We all feel like we have known this for a long time and yet it wasn't so long ago that the issue of justice for women in conflict situation and post-conflict situation was all but entirely ignored. I can take you back for instance to 2004 when the UN published an important report on the Rule of Law and Transitional Justice in Conflict and Post-Conflict Societies. All you could find in that report regarding women was one reference describing women as one of the categories that needed specific attention, along with a number of other categories, including children, minorities, etc. But there wasn't a deepened focus on women or on the need for gender responsiveness in justice systems and the rule of law. I know: I find that shocking too.
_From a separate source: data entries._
DFT-r2SCAN predicts that an O atom (bonded to 1 In, 1 Ga and 1 Zn; to 1 In, 1 Ga and 2 Zn without the defect; 2.65 Å from the defect) at an O vacancy holding one H (charge +1; as H on metal; the missing O was bonded to 1 In, 1 Ga and 1 Zn; nearest metals In at 2.0 Å, Zn at 2.0 Å, Ga at 3.4 Å, In at 3.6 Å and Zn at 4.1 Å) in amorphous InGaZnO4 of low density (4.75 g/cm³) (remark: not checked against measurements; a learned potential made the glass; without the cell's charged background, about 0.2 eV higher per unit of positive charge; with the core hole its sign may differ) has an initial-state oxygen 1s core-electron binding energy minus its mean value in the film without defects of -0.26 eV and an initial-state contribution to the O 1s binding energy shift, referenced to the same atom with no defect present of 0.07 eV.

Calculated properties

Within hybrid DFT (HSE06), monoclinic TiPt$_2$Zn$_2$(001) surface [C2/m] (13.3 Å film) (remark: doubtful: it includes the strain energy of another functional's geometry) is found to have a surface energy of 1.3 J/m².

Hf2ZnC [R-3m] was studied in r2SCAN+D3(BJ), where its volume equals 16 Å³ per atom.

orthorhombic PtSnS [Pca2$_1$] was studied in DFT-PBEsol (remark: doubtful), where its hole mass (harmonic mean over directions) equals 0.451 m_e.

The point defect Ni$_\text{Zn}$ (next to 7 Ag, 2 Au and 3 Zn) in monoclinic Au$_2$Ag$_5$Zn$_4$ [C2/m] (1 in 12) was studied in DFT (r2SCAN), where its density of states within about 0.4 eV of the Fermi level equals 0.281 states/eV per atom.

tetragonal VMo$_4$GeSi$_2$(101) surface [I4/mcm] (6.5 Å film) was studied in PBEsol+DMFT, where its largest lasting moment of a d shell in the paramagnet equals 0.353 μB, its largest instantaneous moment of a d shell equals 1.944 μB and its mass enhancement of the quasiparticles equals 1.178.

The (010) surface of InAlPSb [Cc] (8.5 Å film) was studied in TASK, where its electron affinity equals 3.4 eV.

Within r2SCAN+D3(BJ), trigonal YInSe$_3$ [P3m1] is found to have a volume of 29 Å³ per atom.

tetragonal K$_5$HBr$_4$(110) surface [I4/mmm] (13.0 Å film) was studied in hybrid DFT (HSE06), where its electron affinity equals 1.0 eV.

Within TM, cubic Ni$_4$SnSiO$_8$ [F$\bar{4}$3m] is found to have a largest spin moment on one atom of 1.621 μB and an energy of mixing from Ni2SiO4 and Ni2SnO4 in the Fd-3m structure of -170.1 meV/atom.

The (010) surface of Pb5S2SeTe2 [C2/m] (8.7 Å film) was studied in HISS, where its calculated band gap equals 1.8 eV.

tetragonal Ga$_4$SnSb$_2$Te [I$\bar{4}$2m] was studied in DFT (r2SCAN), where its calculated widest gap near the Fermi level equals 0.339 eV and its calculated gap between filled and empty levels equals 0.339 eV.

Within hybrid DFT (HSE06), the (001) surface of LaTaO4 [I41/a] (11.5 Å film) is found to have a surface energy of 0.7 J/m².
At the SOGGA level, Pb6S5Te (space group P-3m1) shows a theoretical widest gap near the Fermi level of 0.369 eV and a theoretical gap between filled and empty levels of 0.369 eV.
At the DFT-HSE06 level, Sc2Te3 (scandium sesquitelluride) (space group P-1) shows a theoretical widest gap near the Fermi level of 0.921 eV and a theoretical gap between filled and empty levels of 0.921 eV.
At the DFT-HSE06 level, AgCrP2S6 (silver chromium thiophosphate) (space group P2/c) (remark: not the ground state) shows a theoretical widest gap near the Fermi level of 2.053 eV, a theoretical gap between filled and empty levels of 2.053 eV and a largest spin moment on one atom of 2.978 μB. Measurements on it find an optical gap of 1.32 eV (300 K, absorption onset from transmission and reflection).
According to DFT-PBEsol, Ag substituting for Mo in wolframite-type MgMoO4 (space group P2/c) (1 in 4) has a theoretical widest gap near the Fermi level of 1.127 eV and a theoretical gap between filled and empty levels of 0.000 eV. Experimentally, undoped MgMoO4 (C2/m) has a band gap of 4.97 eV (single crystal, optical absorption edge).
According to DD-r2SCANH, CdZn4Se2Te3 (space group Cm) has a theoretical widest gap near the Fermi level of 2.071 eV and a theoretical gap between filled and empty levels of 2.071 eV.
At the DFT-HSE06 level, Br(S) (site 3 of 5) in MgZn7S5Se3 (space group Cm) (substitution level 1/10) shows a theoretical widest gap near the Fermi level of 2.756 eV and a theoretical gap between filled and empty levels of 0.000 eV.
At the r2SCAN+D3(BJ) level, I(Se) (site 5 of 5) in Zr2Pt3S5Se5 (space group P3m1) (substitution level 1/15) shows a theoretical widest gap near the Fermi level of 0.333 eV and a theoretical gap between filled and empty levels of 0.000 eV.
According to DFT-r2SCAN, CuBC4N4 (space group P-43m) has a theoretical widest gap near the Fermi level of 3.469 eV and a theoretical gap between filled and empty levels of 3.469 eV.
At the vdW-DF3-opt1 level, BaLa2O4 (space group Fd-3m) shows a theoretical widest gap near the Fermi level of 3.458 eV and a theoretical gap between filled and empty levels of 3.458 eV.
According to DFT-HSE06, orthorhombic BaSi2 (space group Pnma) has a theoretical widest gap near the Fermi level of 1.257 eV and a theoretical gap between filled and empty levels of 1.257 eV. In the lab, it shows a band gap of 1.3 eV (orthorhombic, BaSi2 type, 300 K, indirect; one of two listed values).
At the DFT-HSE06 level, F(O) (site 4 of 4) in K6CuSi2O8 (space group P-1) (substitution level 1/16) shows a theoretical widest gap near the Fermi level of 2.965 eV, a theoretical gap between filled and empty levels of 2.965 eV, a net spin moment of the cell of 1 μB and a largest spin moment on one atom of 0.683 μB.
At the DFT-HSE06 level, Ge(Se)^0 (site 1 of 4) in KLaGeSe4 (space group P2_1) (28-atom supercell) shows a theoretical widest gap near the Fermi level of 1.366 eV, a theoretical gap between filled and empty levels of 1.366 eV, a net spin moment of the cell of 2 μB and a largest spin moment on one atom of 0.576 μB.
According to GW (G₀W₀@r2SCAN), P(O) in Sr3CaIrO6 (space group R-3c) (substitution level 1/24) has a theoretical widest gap near the Fermi level of 2.426 eV and a theoretical gap between filled and empty levels of 0.902 eV.
According to GW (G₀W₀@PBE), β-YDS (space group C2/m) has a theoretical widest gap near the Fermi level of 6.820 eV and a theoretical gap between filled and empty levels of 6.820 eV.
At the r2SCAN+D3(BJ)-ATM level, Cu2HgSiSSe3 (space group Cm) shows a theoretical widest gap near the Fermi level of 0.366 eV and a theoretical gap between filled and empty levels of 0.366 eV.
According to DFT-r2SCAN, a sheet of WTe2 has a theoretical widest gap near the Fermi level of 1.113 eV and a theoretical gap between filled and empty levels of 1.113 eV.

The good news however is that in recent years, we have accomplished much progress at the normative level in our efforts to secure justice for violations women experience during conflict. The United Nations and the international community have awoken to a world which encompasses women: the real world.
Today, we have an architecture of international justice that recognizes sexual violence as a war crime, a crime against humanity, and a possible constituent act of genocide. There have been ground-breaking cases before international and domestic courts that have established precedent in this regard. In fact at this very moment, the ICC is hearing a case focused nearly entirely on sexual violence with a bench of 3 women judges and a lead prosecutor who is also a woman.
Truth commissions have evolved to mandate minimal protections for gender-based crimes, representation of women, specific mention of sexual violence crimes in their mandate and dedicated gender units and women's hearings. Reparations programmes in some countries are specifically identifying sexual violence survivors as prioritized beneficiaries. We now have UN Security Council resolutions dedicated to issues of women, peace and security and the Secretary General has produced last year a ground breaking report on Women in Peacebuilding.
Despite these important gains, the experience of women during and after conflict continues to be one of insecurity, violence and impunity.
For many women, peace ushers in neither security nor justice. It simply means the continuance of violence by other means. Changing this reality will require identifying and seizing strategic entry points for securing women's access to justice. It will also require some rethinking of the basic assumptions on which we have built transitional justice, including the meaning of justice, the tools we use to secure justice post-conflict, and the violations for which we seek redress.
The focus, for example, on state level processes, such as truth commissions and courts, neglects that, for the vast majority of women, accountability starts in the community, where former perpetrators, combatants, victims and the displaced must live together and find a new modus vivendi. But it is here where insecurity generally prevails, threatening women and those most vulnerable.
Transforming transitional justice processes may require rethinking of the time frame for which we are taking action. For example, a woman raped by a soldier a day before a peace agreement is signed may be covered by a truth commission and reparations programme. However those women who continue to be violated as a result of the legacy of the conflict — the easy access to weapons, lack of accountability or vetting in demobilization processes, amongst other factors — may be excluded from access to any form of justice.
Then, there is a need for a rethinking of the violations for which we seek justice. Only in the recent past has sexual violence been prosecuted as a serious crime of international law. This is critical. But gender-based crimes experienced by women are broader than just sexual violence. Violations of social and economic and cultural rights are disproportionately experienced by women. The destruction of civilian infrastructure places increased burdens on those who traditionally care for the family, and forced displacement, in addition to being a crime in itself, increases women's vulnerability to sexual violence. As the Norwegian National Action Plan points out so rightfully, we need to build up a security and justice sector that meets the whole population's needs.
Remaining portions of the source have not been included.